Hog Trap Doors
Trapping is a good way to reduce local hog populations, but trapping is only as effective as the trapper and the traps he or she uses. Corral hog traps and box traps can both be used with success, but both trap designs require simple and functional door design. Doors can either be swinging double-doors or hinged doors that hinge at the top or the bottom. With either door design, the door must be at least 30 inches wide for hogs to pass through without tripping the door when they first enter the trap. This is important so that the maximum number of hogs can be penned before the door closes.

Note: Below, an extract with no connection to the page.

Computed values

Within optB88-vdW, CaHfN2 (space group P4/nmm) (remark: doubtful) is found to have an electron effective mass m* of 0.37 m_0.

Double-Door Hog Trap Door Design
In a double-door design, the doors are positioned much like saloon doors where both can swing open, but meet in the middle when pulled closed by springs. When set, the doors are propped open by a stick so that hogs can simply walk into the set hog trap. Of course, the prop stick must have a wire or cord attached that runs into the main part of the trap so that hogs inside the trap will trip the line, then pull the prop stick, and shut the doors.

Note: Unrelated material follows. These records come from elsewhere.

Computed values

crystal & space group & case & functional & remark & result \\
\hline
CaCu4P2 & P42/mnm & r2SCAN structure & DFT (PBEsol) & - & ρ₀λ product along a (constant mean free path approximation) 41.2 ×10⁻¹⁶ Ω m²; ρλ along the c axis at constant λ 17.0 ×10⁻¹⁶ Ω m²; resistivity-mean free path product ρλ in the constant-λ approximation (from the orientationally averaged conductivity) 27.9 ×10⁻¹⁶ Ω m² \\
SrPt5 & P6/mmm & r2SCAN structure & r²SCAN with spin–orbit coupling & - & ρ₀λ product along a (constant mean free path approximation) 17.6 ×10⁻¹⁶ Ω m²; ρλ along the c axis at constant λ 11.6 ×10⁻¹⁶ Ω m²; resistivity-mean free path product ρλ in the constant-λ approximation (from the orientationally averaged conductivity) 15.0 ×10⁻¹⁶ Ω m² \\
monoclinic Nb7P4 & #12 & r2SCAN-relaxed structure, b < c < a & r2SCAN meta-GGA & - & resistivity-mean free path product ρλ in the constant-λ approximation (from the orientationally averaged conductivity) 21.3 ×10⁻¹⁶ Ω m² \\
Ru3Al2B2 & Cmmm & r2SCAN structure, axes c < a < b & r2SCAN meta-GGA & - & ρ₀λ product along a (constant mean free path approximation) 13.3 ×10⁻¹⁶ Ω m²; b-axis ρ₀λ figure of merit in the constant-mean-free-path approximation 21.7 ×10⁻¹⁶ Ω m²; ρλ along the c axis at constant λ 11.8 ×10⁻¹⁶ Ω m²; resistivity-mean free path product ρλ in the constant-λ approximation (from the orientationally averaged conductivity) 14.6 ×10⁻¹⁶ Ω m² \\
ScAu4 & I4/m & r2SCAN structure & r²SCAN with spin–orbit coupling & - & ρ₀λ product along a (constant mean free path approximation) 17.6 ×10⁻¹⁶ Ω m²; ρλ along the c axis at constant λ 17.2 ×10⁻¹⁶ Ω m²; resistivity-mean free path product ρλ in the constant-λ approximation (from the orientationally averaged conductivity) 17.4 ×10⁻¹⁶ Ω m² \\
MnP-type iridium monosilicide & - & geometry optimized at the r²SCAN level, axis convention b < a < c & HSE06 hybrid DFT & the lattice has imaginary phonons at 295 K in one or more functionals & ρ₀λ product along a (constant mean free path approximation) 84.8 ×10⁻¹⁶ Ω m²; b-axis ρ₀λ figure of merit in the constant-mean-free-path approximation 8.36 ×10⁻¹⁶ Ω m²; ρλ along the c axis at constant λ 26.7 ×10⁻¹⁶ Ω m²; resistivity-mean free path product ρλ in the constant-λ approximation (from the orientationally averaged conductivity) 17.8 ×10⁻¹⁶ Ω m² \\
tetragonal Zr2Ga & #140 & structure optimized with r2SCAN & DFT (PBEsol) & - & ρ₀λ product along a (constant mean free path approximation) 14.5 ×10⁻¹⁶ Ω m²; ρλ along the c axis at constant λ 9.09 ×10⁻¹⁶ Ω m²; resistivity-mean free path product ρλ in the constant-λ approximation (from the orientationally averaged conductivity) 12.1 ×10⁻¹⁶ Ω m² \\
Cu2TiAl & Fm-3m & - & DFT (PBEsol) & not checked against measurements & ρ₀ × λ, isotropic constant electron mean free path 11.4 ×10⁻¹⁶ Ω m² \\
hexagonal LaMgAg & #189 & structure optimized with r2SCAN & HSE06 hybrid DFT & - & ρ₀λ product along a (constant mean free path approximation) 22.1 ×10⁻¹⁶ Ω m²; ρλ along the c axis at constant λ 10.5 ×10⁻¹⁶ Ω m²; resistivity-mean free path product ρλ in the constant-λ approximation (from the orientationally averaged conductivity) 16.1 ×10⁻¹⁶ Ω m² \\
orthorhombic HfCoAs & #62 & geometry optimized at the r²SCAN level, axis convention b < a < c & HSE06 hybrid DFT & its Fermi surface is small, so slight doping could change this greatly & ρ₀λ product along a (constant mean free path approximation) 335 ×10⁻¹⁶ Ω m²; b-axis ρ₀λ figure of merit in the constant-mean-free-path approximation 154 ×10⁻¹⁶ Ω m²; ρλ along the c axis at constant λ 302 ×10⁻¹⁶ Ω m²; resistivity-mean free path product ρλ in the constant-λ approximation (from the orientationally averaged conductivity) 235 ×10⁻¹⁶ Ω m² \\
C14 Laves phase KAu2 & P63/mmc & r2SCAN structure & r²SCAN with spin–orbit coupling & - & ρ₀λ product along a (constant mean free path approximation) 20.6 ×10⁻¹⁶ Ω m²; ρλ along the c axis at constant λ 21.1 ×10⁻¹⁶ Ω m²; resistivity-mean free path product ρλ in the constant-λ approximation (from the orientationally averaged conductivity) 20.8 ×10⁻¹⁶ Ω m² \\
ZrAs2 & Pnma & r2SCAN structure, axes b < a < c & DFT (PBEsol) & - & ρ₀λ product along a (constant mean free path approximation) 48.6 ×10⁻¹⁶ Ω m²; b-axis ρ₀λ figure of merit in the constant-mean-free-path approximation 74.9 ×10⁻¹⁶ Ω m²; ρλ along the c axis at constant λ 155 ×10⁻¹⁶ Ω m²; resistivity-mean free path product ρλ in the constant-λ approximation (from the orientationally averaged conductivity) 74.3 ×10⁻¹⁶ Ω m² \\
cubic Ir3Sn7 & #229 & structure optimized with r2SCAN & DFT (PBEsol) & - & ρ₀ × λ, isotropic constant electron mean free path 87.2 ×10⁻¹⁶ Ω m² \\
shandite Rh3Tl2S2 & - & structure optimized with r2SCAN & r²SCAN with spin–orbit coupling & - & ρ₀λ product along a (constant mean free path approximation) 20.4 ×10⁻¹⁶ Ω m²; ρλ along the c axis at constant λ 17.4 ×10⁻¹⁶ Ω m²; resistivity-mean free path product ρλ in the constant-λ approximation (from the orientationally averaged conductivity) 19.3 ×10⁻¹⁶ Ω m² \\
C49 titanium disilicide & - & after r2SCAN structural relaxation, unit cell with a < c < b & LAK & - & ρ₀λ product along a (constant mean free path approximation) 18.8 ×10⁻¹⁶ Ω m²; b-axis ρ₀λ figure of merit in the constant-mean-free-path approximation 43.3 ×10⁻¹⁶ Ω m²; ρλ along the c axis at constant λ 17.7 ×10⁻¹⁶ Ω m²; resistivity-mean free path product ρλ in the constant-λ approximation (from the orientationally averaged conductivity) 22.6 ×10⁻¹⁶ Ω m² \\
tetragonal SrRu2As2 & #139 & structure optimized with r2SCAN & HSE06 hybrid DFT & - & ρ₀λ product along a (constant mean free path approximation) 25.2 ×10⁻¹⁶ Ω m²; ρλ along the c axis at constant λ 23.4 ×10⁻¹⁶ Ω m²; resistivity-mean free path product ρλ in the constant-λ approximation (from the orientationally averaged conductivity) 24.6 ×10⁻¹⁶ Ω m² \\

The double-door design is very effective because it allows additional hogs to enter the trap even after the doors have been tripped closed. However, it is important to brace the doors at the top and bottom so they cannot be forced open from hogs inside the trap. To set the trip wire, a wire is run from the prop stick to an area of the trap furthest from the trap door opening. Hog bait is placed in a hole and the wire is stretched over that hole at ground level. As the hogs root in the bait-filled hole, the wire is stretched and the prop is pulled out from between the gate doors. They then remain closed due to the springs on each door, but additional hogs can push in!
Single Hinged Door Design
A single hog trap door works basically the same way as the double-door, but is hinged along the top and propped open by an “L” placed into the end of a pipe that has been driven into the ground at a distance inside the trap that allows the door to be opened and propped up parallel to the ground. The trip wire is then attached to the leg of the “L” that is not placed in the end of the pipe so that when it is moved by hogs rooting at the bait hole, it no longer supports the weight of the door and gravity causes the hinged door to swing down and close.

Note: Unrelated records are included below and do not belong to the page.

Calculations on InGaSSe (No. 31) ((001)-plane biaxial strain: +2%) with DFT (PBEsol) (remark: doubtful: it relaxed to a cell whose proportions differ from the given one's by over 8%) yield an electron effective mass of 0.24 electron masses.
Calculations on InAl4N4As (No. 82) with r2SCAN meta-GGA yield an electron effective mass of 0.23 electron masses.
With revTPSS, we obtain for mixed-valence perovskite CsAuBr3 ((001)-plane biaxial strain: -1.6%) an electron effective mass of 0.14 electron masses.
Calculations on ScBiO4 (Cmmm) with DFT-LDA yield an electron effective mass of 0.22 electron masses.
Calculations on C6H6O4 (No. 4) with r2SCAN+D3(BJ) yield an electron effective mass of 2.43 electron masses.
With r2SCAN+D3(BJ), we obtain for C14H24Pb2 (No. 12) an electron effective mass of 2.12 electron masses.
Calculations on Tl4CdHgSi2Se8 (P-42m) (on the lattice of Tl4CdHgSi2Te8) with MVS yield an electron effective mass of 0.45 electron masses.
Calculations on InGa2Al3As6 (No. 156) (uniaxial strain ε = +1.6% along [11-20]) with AK13 yield an electron effective mass of 0.21 electron masses.
With HSE06 hybrid DFT, we obtain for wurtzite CdSe (P63mc) (-1.2% uniaxial strain along [1-100]) an electron effective mass of 0.11 electron masses. In experiments on unstrained CdSe (P63mc), the electron mass is 0.13 m_e (mean value).
Calculations on Be3HgS4 (No. 215) with DFT-LDA yield an electron effective mass of 0.21 electron masses.
Calculations on Nb9AsO25 (No. 85) (uniaxial strain ε = +3% along [110]) with HSE06 hybrid DFT (remark: doubtful) yield an electron effective mass of 1.14 electron masses.
With r2SCAN meta-GGA, we obtain for ordered In0.75Ga0.25P (No. 38) ((001)-plane biaxial strain: +0.75%) an electron effective mass of 0.09 electron masses.
With BEEF-vdW, we obtain for Sb4TeSe3Cl4 (No. 156) an electron effective mass of 0.29 electron masses.
Calculations on LiHgPS4 (I-4) with HSE06 hybrid DFT yield an electron effective mass of 0.47 electron masses.
With HSE06 hybrid DFT, we obtain for K4WO5 (No. 79) an electron effective mass of 0.71 electron masses.
Calculations on O3-lithium chromium oxide (uniaxial strain ε = +1.6% along [0001]) with PBEsol+U (remark: not the ground state) yield an electron effective mass of 1.38 electron masses.
Calculations on C12H4I4Te2S4 (No. 2) with r2SCAN+D3(BJ) yield an electron effective mass of 0.65 electron masses.
With DFT-LDA, we obtain for VS2H (No. 160) an electron effective mass of 0.82 electron masses.
With HSE06+D3, we obtain for GaSCl (No. 38) an electron effective mass of 0.33 electron masses.
Calculations on aluminum selenide (No. 33) (P = 1.5 GPa) with DFT (PBEsol) (remark: doubtful) yield an electron effective mass of 0.40 electron masses.
Calculations on MgCd2Te3 (Cc) (+0.5% uniaxial strain along [010]) with EV93 yield an electron effective mass of 0.15 electron masses.
With SCAN, we obtain for CsZn2I5 (No. 5) an electron effective mass of 0.41 electron masses.
Calculations on boron nitride (No. 187) (uniaxial strain ε = +2% along [1-100]) with GFN1-xTB (tight binding) (remark: doubtful) yield an electron effective mass of 1.44 electron masses.
Calculations on BaAsO3 (No. 225) with v2-sregTM yield an electron effective mass of 0.26 electron masses.
With r2SCAN+D3(BJ), we obtain for C9H6AuClN3PS3 (No. 2) (remark: doubtful) an electron effective mass of 5.02 electron masses.
Calculations on CuAl2PSe2 (No. 119) with DFT (PBEsol) (remark: doubtful) yield an electron effective mass of 0.23 electron masses.
With r2SCAN meta-GGA, we obtain for K2NiF4-type calcium orthogermanate ((001)-plane biaxial strain: -1.5%) an electron effective mass of 0.44 electron masses.
Calculations on H5NCl2 (No. 44) with HLE17 yield an electron effective mass of 0.55 electron masses.
Calculations on 2H-YCuO2 (No. 194) (-4.5% biaxial (0001) strain at constant perpendicular cell length) with DFT-LDA yield an electron effective mass of 0.80 electron masses.
Calculations on zinc metastannate (No. 140) with DFT (PBEsol) yield an electron effective mass of 0.13 electron masses.
Calculations on C7Cl5N (No. 7) with DFT-LDA (remark: doubtful) yield an electron effective mass of 3.02 electron masses.
Calculations on CdHgZn3Se5 (No. 44) ((001)-plane biaxial strain: +1%) with PBEsol+D3 yield an electron effective mass of 0.06 electron masses.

Task: estimate the HSE06 result for a (100) slab of Pt1 Rh2 (I4/mmm, No. 139) (6.8 Å film).
Answer: density of electronic states g(E) within roughly 0.2 eV on either side of the Fermi level 0.978 states/eV per atom

Q: What does HISS give for a (110) film of Ag3CuAl2 (about 9 Å thick (on the ordered crystal's own axes), with Ir for the outermost Ag)?
A: The electron work function is 4.7 eV.

Task: estimate the HSE06 result for a (100) slab of In1 Pt2 Sr2 (C2/c, No. 15) (14.9 Å film).
Answer: calculated band gap Eg 0.0 eV

Q: What does HSE06 give for S1 Sb2 Sn2 Te4 (C2/m, No. 12)?
A: The calculated band gap Eg is 0.2 eV.

Task: estimate the HSE06 result for the (100) surface of InAl4Sb5 (I-4m2) (4.4 Å film).
Answer: electron affinity 3.5 eV

Q: What does PBEsol give for Y3NiGa3Si2 (P-62m)?
A: The C33 is 183.8 GPa, the C44 is 91.37 GPa, the ν (Hill average) is 0.245, the polycrystalline longitudinal sound velocity is 5.350 km/s, the isotropic aggregate VS is 3.107 km/s and the Debye temperature ΘD from the average sound velocity is 390.4 K.

Q: What does PBEsol give for a (001) thin film of Bi2 Ga1 In6 (about 8 Å thick (on the ordered crystal's own axes))?
A: The density of electronic states g(E) within roughly 0.2 eV on either side of the Fermi level is 0.460 states/eV per atom.

Task: estimate the LDA result for a (112̄0) slab of Ag1 La2 Si3 (P6̄m2, No. 187) (6.3 Å film).
Answer: electron work function 4.0 eV

Task: estimate the r2SCAN result for Au substituting for Si (site 3 of 3) in 6H-SiC (P63mc) (1 in 24).
Answer: lattice constant a 3.090 angstrom, cell parameter along the c axis 15.26 angstrom, average distance from the impurity site to the 4 nearest atoms 2.131 angstrom and ΔV/V (per-atom volumes) 1.791 %

Task: estimate the HSE06 result for O4 Rh1 Sc1 Zn1 (Imma, No. 74).
Answer: calculated maximum gap around the Fermi energy 2.641 eV and calculated gap between the highest occupied and lowest unoccupied levels 2.641 eV

Q: What does LDA give for B1 H3 Na1 (P1̄, No. 2) (remark: doubtful)?
A: The direction-averaged hole mass mh (harmonic mean) is 1.415 m_0.

Q: What does TM give for Ni3 Rh1 (P6₃/mmc, No. 194) (remark: doubtful: it includes the strain energy of another functional's geometry)?
A: The enthalpy of formation is 0.0 eV/atom.

Task: estimate the r2SCAN result for magnesium-site indium (InMg) in Ba1 Mg1 Pd1 Zn1 (R3m, No. 160) (1 in 8).
Answer: substitutional energy -0.4 eV

Task: estimate the r2SCAN result for neutral carbon on the nitrogen site (CN) in nickel carbodiimide (Cmcm, No. 63) (32-atom cell).
Answer: maximum local spin moment 1.423 Bohr magnetons

Task: estimate the r2SCAN result for MoSn5 (I4/mcm).
Answer: lattice constant a 7.181 angstrom and cell parameter along the c axis 11.05 angstrom

Q: What does HSE06 give for Ru3Rh4Co7 (P3m1)?
A: The density of electronic states g(E) within roughly 0.4 eV on either side of the Fermi level is 0.576 states/eV per atom, the spin polarization near the Fermi level is -3.93 % and the maximum local spin moment is 2.236 Bohr magnetons.

Task: estimate the PET-OMat-S+D3(BJ) (machine-learned potential) result for Hf1 S6 Ti1 Zr1 (Cm, No. 8).
Answer: V/N 21 Å³ per atom

Task: estimate the HSE06 result for Sc substituting for La in Rb2LaOsO6 (Fm-3m) (1 in 4).
Answer: density of electronic states g(E) within roughly 0.4 eV on either side of the Fermi level 0.406 states/eV per atom

Q: What does r²SCAN+rVV10 give for silver-site scandium (ScAg) in delafossite silver indium oxide (R3̄m, No. 166) (1 in 7)?
A: The substitutional energy is -2.5 eV.

Q: What does PBEsol give for a (010) slab of S2 Se1 Te2 Zn5 (Cm, No. 8) (6.0 Å film)?
A: The electron affinity is 3.7 eV.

As with the double door design, more feral hogs can push in, but the door should completely close behind them. This single door design is a very effective way to trap hogs, but the double-door design makes it easier for additional hogs to get into a corral type trap. It will take a little more time to fabricate a double-door, but you will catch many more hogs. There is no one way when it comes to hog trap design, but these are a couple of options that will give you a good start!